So I’ve been playing with different colour correction techniques for my LED’s.

So here’s a simple one. Square it. Well ok, square it then divide through by the upper value (square and scale.) So:

`unsigned int value = (i*i)/255;`

which sort of works. But it’s a little jumpy in the lower regions, as the mapping looks like,

(0,15)->0,

(16,22)->1,

(23,27)->2, ect….

The next I’m trying is something called Quadratic interpolation using a Lagrange Polynomial. BIG words for a curve of best fit. It works by generating a polynomial through a number of pre determined points. I have worked it out using 1->1, 255->255, and then 128->c. I can then change c, effectively changing the correction to the colour. Only problem is that it gets a little complex. So the maths formula is;

(-cx^2 +256cx -255c+128x^2 -16639x+32640)/(16129)

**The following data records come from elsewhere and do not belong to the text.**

Calculated properties

r2SCAN+rVV10 run on (-111) facet of monoclinic HfO2 hydroxylated to 2.3 terminal and 2.3 bridging OH sites per nm², band of the umbrella of CH3 bonded to Si (3 modes per cell) at the reacting site after the step O-H* + SiMe3Cl → O-SiMe3* + HCl, A_cell = 1.3 nm² (remark: not checked against measurements; the product may have lower forms) finished: infrared intensity (per cell, field normal to the surface) = 22 km/mol
r2SCAN run on amorphous InGaZnO4 with a low mass density of 4.75 g cm⁻³, H atom (neighbours In at 1.85 Å (which has 4 O); nearest O at 2.55 and 2.62 Å) with the most spin in its sphere at interstitial H (charge 0; as H on metal; nearest metals In at 1.8 Å, Ga at 3.0 Å, Ga at 3.6 Å, Zn at 3.6 Å and Zn at 4.3 Å) (remark: a learned potential made the glass; the structure isn't a minimum in HSE06; this form is never the stable one in HSE06) finished: isotropic ¹H hyperfine coupling = 868 MHz, principal ¹H hyperfine value (smallest in size) = 867 MHz, principal ¹H hyperfine value (middle in size) = 868 MHz, principal ¹H hyperfine value (largest in size) = 869 MHz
First-principles data

B1 BaO | PBEsol | calculated density 6.158 g cm⁻³ | average nearest-neighbor distance 2.744 angstrom | lattice parameter a 5.489 angstrom | average Ba-site bond length (6 nearest neighbors) 2.744 angstrom [measured: density = 5.992 g/cm³ (cubic, single crystal, 298 K), a = 5.496 Å (rocksalt)]
tetragonal MoW2 (#139) | PBEsol | calculated density 16.47 g cm⁻³ | average nearest-neighbor distance 2.725 angstrom | lattice parameter a 3.147 angstrom | c-axis length 9.440 angstrom | average Mo-site bond length (8 nearest neighbors) 2.725 angstrom
cubic Pb4Se3S (#221) | PBEsol | calculated density 8.189 g cm⁻³ | average nearest-neighbor distance 3.030 angstrom | lattice parameter a 6.060 angstrom | average nearest-neighbor distance around Se (CN = 6) 3.030 angstrom | average nearest-neighbor distance around S (CN = 6) 3.030 angstrom
3C-SiC (#216) | r2SCAN | calculated density 3.224 g cm⁻³ | average nearest-neighbor distance 1.886 angstrom | lattice parameter a 4.355 angstrom | shortest interatomic distance involving Si 1.886 angstrom [measured: density = 3.17 g/cm³ (zincblende, 300 K), a = 4.4 Å (3C zincblende, 300 K)]
rhombohedral K4BeP2 (#166) | PBEsol | calculated density 1.720 g cm⁻³ | average nearest-neighbor distance 2.720 angstrom | lattice parameter a 5.513 angstrom | c-axis length 25.01 angstrom | average Be-site bond length (2 nearest neighbors) 1.990 angstrom [measured: a = 5.588, c = 25.132 Å]
monoclinic B6Sb5As (#8) | PBEsol | calculated density 6.037 g cm⁻³ | average nearest-neighbor distance 2.180 angstrom | lattice parameter a 6.317 angstrom | lattice parameter b 10.95 angstrom | c-axis length 6.316 angstrom | conventional unit-cell parameter β 109.4 °
WRuN (P4/nmm) | PBEsol | calculated density 14.55 g cm⁻³ | average nearest-neighbor distance 2.296 angstrom | lattice parameter a 2.805 angstrom | c-axis length 8.671 angstrom | average W-site bond length (5 nearest neighbors) 2.134 angstrom
ZnO | PBEsol | calculated density 5.698 g cm⁻³ | average nearest-neighbor distance 1.973 angstrom | lattice parameter a 3.238 angstrom | c-axis length 5.225 angstrom | average Zn-site bond length (4 nearest neighbors) 1.975 angstrom [measured: density = 5.66 g/cm³ (300 K), a = 3.25, c = 5.21 Å]
Ir, -1.5% equibiaxial strain in (001) | PBEsol | calculated density 23.14 g cm⁻³ | average nearest-neighbor distance 2.668 angstrom | shortest Ir nearest-neighbour distance 2.668 angstrom | maximum distance from Ir to its first-shell neighbors 2.704 angstrom | out-of-plane strain normal to (001) 1.184 % [measured: unstrained Ir (Fm-3m): density = 22420 kg/m³ (at STP)]
tetragonal ZnCdS2 (#115) | PBEsol | calculated density 4.606 g cm⁻³ | average nearest-neighbor distance 2.380 angstrom | average nearest-neighbor distance around Zn (CN = 4) 2.337 angstrom | average nearest-neighbor distance around Cd (CN = 4) 2.508 angstrom
cubic CaAuSb (#216) | PBEsol | calculated density 7.906 g cm⁻³ | average nearest-neighbor distance 2.903 angstrom | lattice parameter a 6.705 angstrom | average Sb-site bond length (4 nearest neighbors) 2.903 angstrom
cubic KMgCl3 | PBEsol | calculated density 2.339 g cm⁻³ | average nearest-neighbor distance 2.674 angstrom | lattice parameter a 4.939 angstrom | average Cl-site bond length (2 nearest neighbors) 2.470 angstrom [measured: KMgCl3 (phase not stated): density = 2.2 g/cm³]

I attempted and failed to implement this as Arduino isn’t really the right platform for doing this kind of arithmetic. It works in excel ‘tho and produces a lovely graph.

The Black curve in the graph is actually the square and scale method above. The other are for various choices of c.

So I quickly mapped the first 32 values i->x to the 32 LEDs I have and they are quite linear, from there on I found every bank to be quite similar. Which led me to the conclusion that for small values a one to one correspondence was ideal, then a kind of s curve would be ideal. I tried a few cubics but they were quite complex to implement and even tried a quartic.

So back to a basic square and scale I think for now.